High Efficiency by Miller Valve Timing and Stoichiometric Combustion for a Naturally Aspirated Single Cylinder Gas Engine

Abstract

Small-scale cogeneration units (Pel < 50 kW) frequently use lean mixture and late ignition timing to comply with current NOx emission limits. Future tightened NOx limits might still be met by means of increased dilution, though both indicated and brake efficiency drop due to further retarded combustion phasing and reduced brake power. As an alternative, when changing the combustion process from lean burn to stoichiometric, a three-way-catalyst allows for a significant reduction of NOx emissions. Combustion timing can be advanced, resulting in enhanced heat release and thus increased engine efficiency.Based on this approach, this work presents the development of a stoichiometric combustion process for a small naturally aspirated single cylinder gas engine (Pel = 5.5 kW) originally operated with lean mixture. To ensure low NOx emissions, a three-way-catalyst is used. In order to achieve high engine efficiency, measures implemented include Miller valve timing, optimized intake system, reduced engine speed and increased compression ratio. In the first step, a detailed 1D engine cycle simulation model was used to investigate the efficiency benefit of Miller valve timing and increased compression ratio.
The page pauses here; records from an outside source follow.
Computed values

2×1-reconstructed Si0.5Ge0.5(100) surface, one Cl per dimer atom, etch step (*Ge)GeCl3 + Cl(g) → *Ge• + GeCl4(g) (Cl• breaking the last Ge-Ge back bond; once the site has reacted with 2 Cl2), starting bonds around one Ge of the site, in Å: r(Ge–Cl) = 2.17, 2.17 and 2.18, r(Ge–Ge) = 2.57, lateral cell area 1.22 nm²; transition-state theory on HSE06-D3(BJ)//r2SCAN+rVV10 with a CCSD(T) cluster correction (remark: this method missed its lab check on barriers; a lower path may exist; includes the strain of a crowded layer; one random arrangement of the alloy; semilocal DFT tends to lower or remove radicals' barriers); log10 of the unimolecular rate constant in s⁻¹ at 25 °C, adsorbed state to transition state 1.9
tetragonal (P42/nmc) Hf0.5Zr0.5O2 with uncompensated vacancies on 3.12% of the O sites, clamped to the polar phase's (111) plane at 0% biaxial strain, in its own lowest orientation, one quasi-random Hf16Zr16O62 cell; r²SCAN (remark: the same calculation in r2SCAN+rVV10 missed its lab check); ⟨ε^S⟩, static relative permittivity 75.4; clamped out-of-plane static dielectric constant, with the fourfold axis tilted about 55° from the normal 85.6; minimum principal static dielectric constant (clamped, constant strain) 18.0; intermediate principal value of the clamped static dielectric tensor 86.5; highest principal static relative permittivity at constant strain 121.7
Gd/Nb co-doped tetragonal ZrO2 (P42/nmc) with 12.5% Gd and 12.5% Nb on the cation sites, zero external stress, random alloy modelled by one Zr24Gd4Nb4O64 SQS; r2SCAN+rVV10 (remark: this method missed its lab check); ⟨ε^S⟩, static relative permittivity 35.8; minimum principal static dielectric constant (clamped, constant strain) 23.1; intermediate principal value of the clamped static dielectric tensor 41.0; highest principal static relative permittivity at constant strain 43.3
diamond-cubic Ge in Fd-3m, Zr on Ge's site, neutral, Zr relaxed off the site, 1e20 defects/cm³; r2SCAN + T-matrix and Boltzmann transport (remark: this method missed its lab check); drop in κ_lat at T = 300 K 53 %; added lattice thermal resistivity Δ(1/κL) at 300 K 18 m K/kW
vacancy-compensated Si-doped rocksalt AlN (Si on 18.8% and vacancies on 6.25% of all cation sites), zero external stress, random alloy modelled by one Al36Si9N48 SQS; HSE06 on r2SCAN+rVV10 geometries (remark: the same calculation in r2SCAN+rVV10 missed its lab check); relative energy (wurtzite phase = 0) 331.7 meV per formula unit
amorphous InGaZnO4 of low density (5.53 g/cm³), O atom (bonded to 1 In and 3 Zn at 1.92 to 2.12 Å), defect-free, quenched sample 3; r²SCAN (remark: such values missed their lab check; a learned potential made the glass; the sign means little, as η is near 1); oxygen-17 quadrupolar coupling C_Q 1.42 MHz; η (EFG) 0.90
the reactant complex of the gas-phase insertion Co(tmeda)Cl2 + SiCl2 → Co(SiCl3)(tmeda)Cl, quartet; tmeda: tetramethylethylenediamine; PBE0-D3(BJ)//ωB97X-D3(BJ) (remark: not checked against measurements); enthalpy relative to the separated reactants at 298 K -79.9 kJ mol⁻¹
beta-Ga2O3 in C2/m, No. 12, point defect Hf_Ga, Ga_oct site, defect charge +1; PBEsol; interatomic separation r(Hf-O) for the 2 O atoms closest to Hf 2.01 angstrom; harmonic hafnium–oxygen stretch constant for the 2 closest oxygen atoms 11.5 eV/Å²; Hf–O distance (3rd nearest O atom) 2.02 angstrom; spring constant for stretching between hafnium and the 3rd closest oxygen atom 10.3 eV/Å²; Hf–O distance (4th nearest O atom) 2.10 angstrom; k_stretch(Hf–O) for the 4th nearest O 6.1 eV/Å²
bare Pnma-NiSi(010) (shortest cell edge along b), surface Si atom (bonded to 4 Ni and Si, and to Si of the adsorbate; 0.1 Å above the adsorbate-free surface's top heavy atom; one of 2 alike) beside reacted SiH3 (split into SiH2 (on Ni and Si) and H (on Si)), adsorbate coverage of 0.89 per nm²; PBEsol ΔSCF on r2SCAN+rVV10 geometries (remark: its lab check passed, but had no case like this; the thin slab distorts; the surface is metastable, as it has a lower form; other products may be lower); binding energy Eb of the silicon 2p3/2 level with respect to the Fermi energy after calibration to one experimental line 99.22 eV; binding energy offset of the silicon 2p3/2 photoemission peak from the substrate's own peak -0.54 eV
hydroxylated α-cristobalite SiO2(101) with 4.9 OH/nm² as single silanols, ordered monolayer of the aminosilane C15H35NOSi (O-H* + R-SiMe2(NMe2) → O-SiMe2R* + HNMe2, R = 11-hydroxyundecyl), 2.45 × 10¹⁴ molecules/cm², 2 per cell; rev-vdW-DF2 (remark: this kind of calculation missed its lab check; such tilts were far too large); average inclination of the tails to the substrate normal 62 degrees
wurtzite GaN in P6_3mc, No. 186, P_i migration, path: the lowest for long-range travel within one plane, charge +3; r²SCAN (remark: not checked against measurements); lowest eigenvalue of the saddle-point elastic dipole tensor relative to the orientation-averaged ground state (positive for lattice expansion) -16.1 eV; second-largest eigenvalue of the migration dipole tensor P_sad − ⟨Pgs⟩, ground state averaged over its orientations, positive sign for dilation 5.3 eV; largest eigenvalue of ΔPij = Pij(saddle) − ⟨Pij(ground state)⟩ averaged over orientations (positive for lattice expansion) 18.9 eV
CH3CH(CH3)O adsorbed on the N/Ti-terminated TiN(100) surface; rev-vdW-DF2; net Bader charge of the adsorbate -0.59 e; adsorption-induced work function change at a coverage of one adsorbate per 1.07 nm² 0.12 eV; wavenumber of the stiffest harmonic adsorbate mode 3013 cm-1
Ru(chd) adsorbed on Al-terminated RuAl(100), chd: 1,3-cyclohexadiene; optB88-vdW//rev-vdW-DF2 (remark: the same calculation in rev-vdW-DF2 missed its lab check); ΔEf (vs. Ru(s), CH4(g), H2(g)) 5.32 eV
amorphous ternary In-Si-O oxide, In:Si = 14:1 by atom count; DD-RSH-CAM (Thomas-Fermi range) (remark: a learned potential made the glass; not checked against measurements; this method's gaps are too wide, to judge by measurements on In-Ga-Zn oxides; larger cells give narrower gaps); calculated gap with band-tail states included 3.52 eV
gas-phase reaction Al(C2H5)3 → AlH(C2H5)2 + C2H4; ωB97M-V//PBE0-D3(BJ) (remark: this method missed its lab check); molar reaction enthalpy at 298 K 120.7 kJ mol⁻¹
amorphous Si3N4 film surface with NH2 and NH site densities of 4.3 and 4.3 nm⁻², respectively, reaction N-H* + MoCl5 → N-MoCl4* + HCl at a full inhibitor layer of butylamine (bound by BuNH2 → C4H11N*; 1.7 per nm²), cell footprint 1.16 nm²; r2SCAN+rVV10 (remark: not checked against measurements; its edge-sharing tetrahedra may be unusually reactive; one patch of a glass that a learned potential made; the separated products may be too high; the slab has a lower form); reaction energy from the separated reactants to the separated products -1.41 eV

| Formula | Space group | System | Method | Remark | Result | expt. |
|---|---|---|---|---|---|---|
| TiGa2(001) surface | #141 | 18.1 Å film | HSEsol | - | WF 4.12 eV | - |
| In7As2Sb5 | #12 | - | DFT-HSE06 | - | N(E) within ~0.4 eV of E_F 0.474 states/eV per atom | - |
| rhombohedral aluminum carbide | - | - | PBEsol+SOC | - | computed largest spacing between adjacent energy levels near the Fermi level 1.241 eV; computed electronic gap between occupied and empty levels 1.241 eV | band gap = 2.3 eV (single crystal, optical absorption) |
| Ti2PdZn(100) surface | #139 | 3.8 Å film | DFT-PBEsol | - | WF 3.92 eV | - |
| Ni5InTe | #123 | I dopant on a Te site, 1 in 4 | DFT-r2SCAN | - | energy of substitution 1.52 eV | - |
| RbH2OF(010) surface | #62 | 4.1 Å film | HISS | doubtful: the cells may differ in a second way, such as a distortion that only some of them made, so their differences needn't come from the stated change | computed direct gap E_g,dir 7.514 eV | - |
| NdRu2CP | #63 | - | DFT-PBEsol | - | ΔH_f -0.68 eV per atom | - |
| Föppl-structure lithium peroxide | - | Zr dopant on a Li site (site 2 of 2), 1 in 16 | WC | - | net μ_spin per cell 3 μB; highest spin moment of any atom 0.408 μB | - |
| YAlN2 | #115 | - | DD-RSH-CAM | - | computed largest spacing between adjacent energy levels near the Fermi level 2.348 eV; computed electronic gap between occupied and empty levels 2.348 eV | - |
| sodium thioarsenate | #31 | - | revTPSS | - | onset of the high-absorption region (α ≥ 10/μm) 3.205 eV; power reflection coefficient at 589 nm 12.85 %; index of refraction at 589 nm 2.118; extinction coefficient κ (λ = 589 nm) 0.000; index of refraction at 193 nm 2.584; extinction coefficient κ (λ = 193 nm) 1.326 | - |
| ScInMnMoO6 | #146 | - | rSCAN | doubtful: it includes the strain energy of another functional's geometry | ΔH_f -2.39 eV per atom | - |
| zeta′-Au5Sn | - | Ir dopant on an Au site (next to 10 Au and 2 Sn), 1 in 20 | DFT-r2SCAN | doubtful | energy of substitution 1.04 eV | - |
| Rb4Ag2PAs | Amm2 | - | MACE-MPA-0 (machine-learned potential) | - | Θ_D (elastic) 151.9 K | - |
| La2Ni3IrGe4 | #115 | Co dopant on a Ni site (5-fold site), 1 in 12 | DFT-PBEsol | - | N(E) within ~0.4 eV of E_F 0.589 states/eV per atom; spin polarization near the Fermi level 0.32 % | - |
| Ti2W5C3N4 | P3m1 | - | SevenNet-0 (machine-learned potential) | - | bulk elastic modulus 379 GPa | - |
| BaCaZn2Sn2 | P-3m1 | neutral Ba vacancy, 24-atom cell | HSE12s | doubtful | N(E) within ~0.4 eV of E_F 0.352 states/eV per atom | - |
| rock salt chromium nitride | #225 | - | DFT-PBEsol | not the ground state | N(E) within ~0.4 eV of E_F 1.028 states/eV per atom; spin polarization near the Fermi level 46.83 %; highest spin moment of any atom 1.834 μB | ordered moment = 2.4 μB (for Cr, in the orthorhombic phase below the Néel point, by neutron diffraction) |
| rubidium tetrabromoaurate | #14 | - | GLLB-SC | - | computed direct gap E_g,dir 2.772 eV | - |
| Ga3P2As | C222 | neutral Ga-on-P antisite (site 3 of 3), 24-atom cell, from the pure elements | PET-OMat-S+D3(BJ) (machine-learned potential) | - | formation energy 2.25 eV | - |
| RbKMgSnTe4 | #23 | - | DD-PBE0 | - | computed band gap E_g 1.87 eV | - |
| B1 scandium nitride | - | Nb dopant on a Sc site, 1 in 16 | DFT-r2SCAN | - | a-axis lattice constant 4.484 Å; mean dopant–neighbour distance over the 6 closest atoms 2.176 Å; ΔV_atom/V_atom -0.944 % | - |
| TaNb4Ru5 | #83 | - | DFT-PBEsol | - | C33 391.5 GPa; C44 73.07 GPa; Hill-averaged Poisson ratio 0.383; isotropic aggregate V_P 5.486 km s⁻¹; shear sound speed (polycrystalline) 2.392 km s⁻¹; Θ_D (elastic) 322.3 K | - |
| Ni2CuAl3(110) surface | #123 | 4.1 Å film | HSE03 | doubtful: it includes the strain energy of another functional's geometry | surface energy 1.51 J/m2 | - |
| LaYRu4 | F-43m | Co substituting for Ru, 1 in 16 | DFT-r2SCAN | doubtful | net μ_spin per cell 1.228 μB | - |
| NbW2S3Te3 | #8 | - | r²SCAN+D3(BJ)-ATM | - | N(E) within ~0.4 eV of E_F 0.323 states/eV per atom | - |
| ZrNbSe4 | - | Bi dopant on a Zr site in a sheet, 1 in 6 | DFT-r2SCAN | - | WF 5.35 eV | - |
| V4Ni2P3(010) surface | #38 | 10.5 Å film | HISS | doubtful: it includes the strain energy of another functional's geometry | surface energy 2.15 J/m2 | - |
| pentavanadium trisilicide(101) surface | #140 | 10.4 Å film | DFT-HSE06 | doubtful: it includes the strain energy of another functional's geometry | surface energy 2.48 J/m2 | - |
| Sc4CoPd2Zn | #166 | neutral Pd vacancy, 32-atom cell | DFT-HSE06 | - | N(E) within ~0.4 eV of E_F 0.455 states/eV per atom | - |
| LaCe3Co2Ni2N2 | Fmmm | - | DFT-PBEsol | - | ΔH_f -0.56 eV per atom | - |
| Zr2InAl(100) surface | #119 | 6.2 Å film | r²SCAN+D3(BJ)-ATM | - | N(E) within ~0.2 eV of E_F 0.915 states/eV per atom | - |
| dihafnium silicide(10-10) surface | #189 | 18.8 Å film | DFT-r2SCAN | - | surface energy 2.27 J/m2 | - |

Within the numerical study, inlet valve closing timing and intake pipe length were varied, yet a closed-loop control was implemented to maintain a constant effective compression ratio of 14.66 by adjusting geometrical compression ratio for each configuration. Subsequently, the most expedient valve timing was designed using multi-body simulation of the inlet valve train, while increased compression ratio was achieved by modifying the series piston bowl geometry.Engine trials agree with simulation results and show highest efficiency for a Miller valve timing closing +15 °CA later to the series valve timing and geometrical compression ratio of 15.36. Compared to the series lean burn engine, indicated and brake efficiency increase by 3.2 %-points to 39.0 % and by 3.9 %-points to 34.4 %, respectively, while maintaining original brake power of Pe = 6.1 kW. Finally, an experimental study accompanied by 3D-CFD simulations was conducted to investigate the potential of optimized piston geometry to further increase efficiency. However, results reveal only minor effect of piston geometry on efficiency, what is likely stemming from interrelation of combustion efficiency, wall heat losses and heat release rate.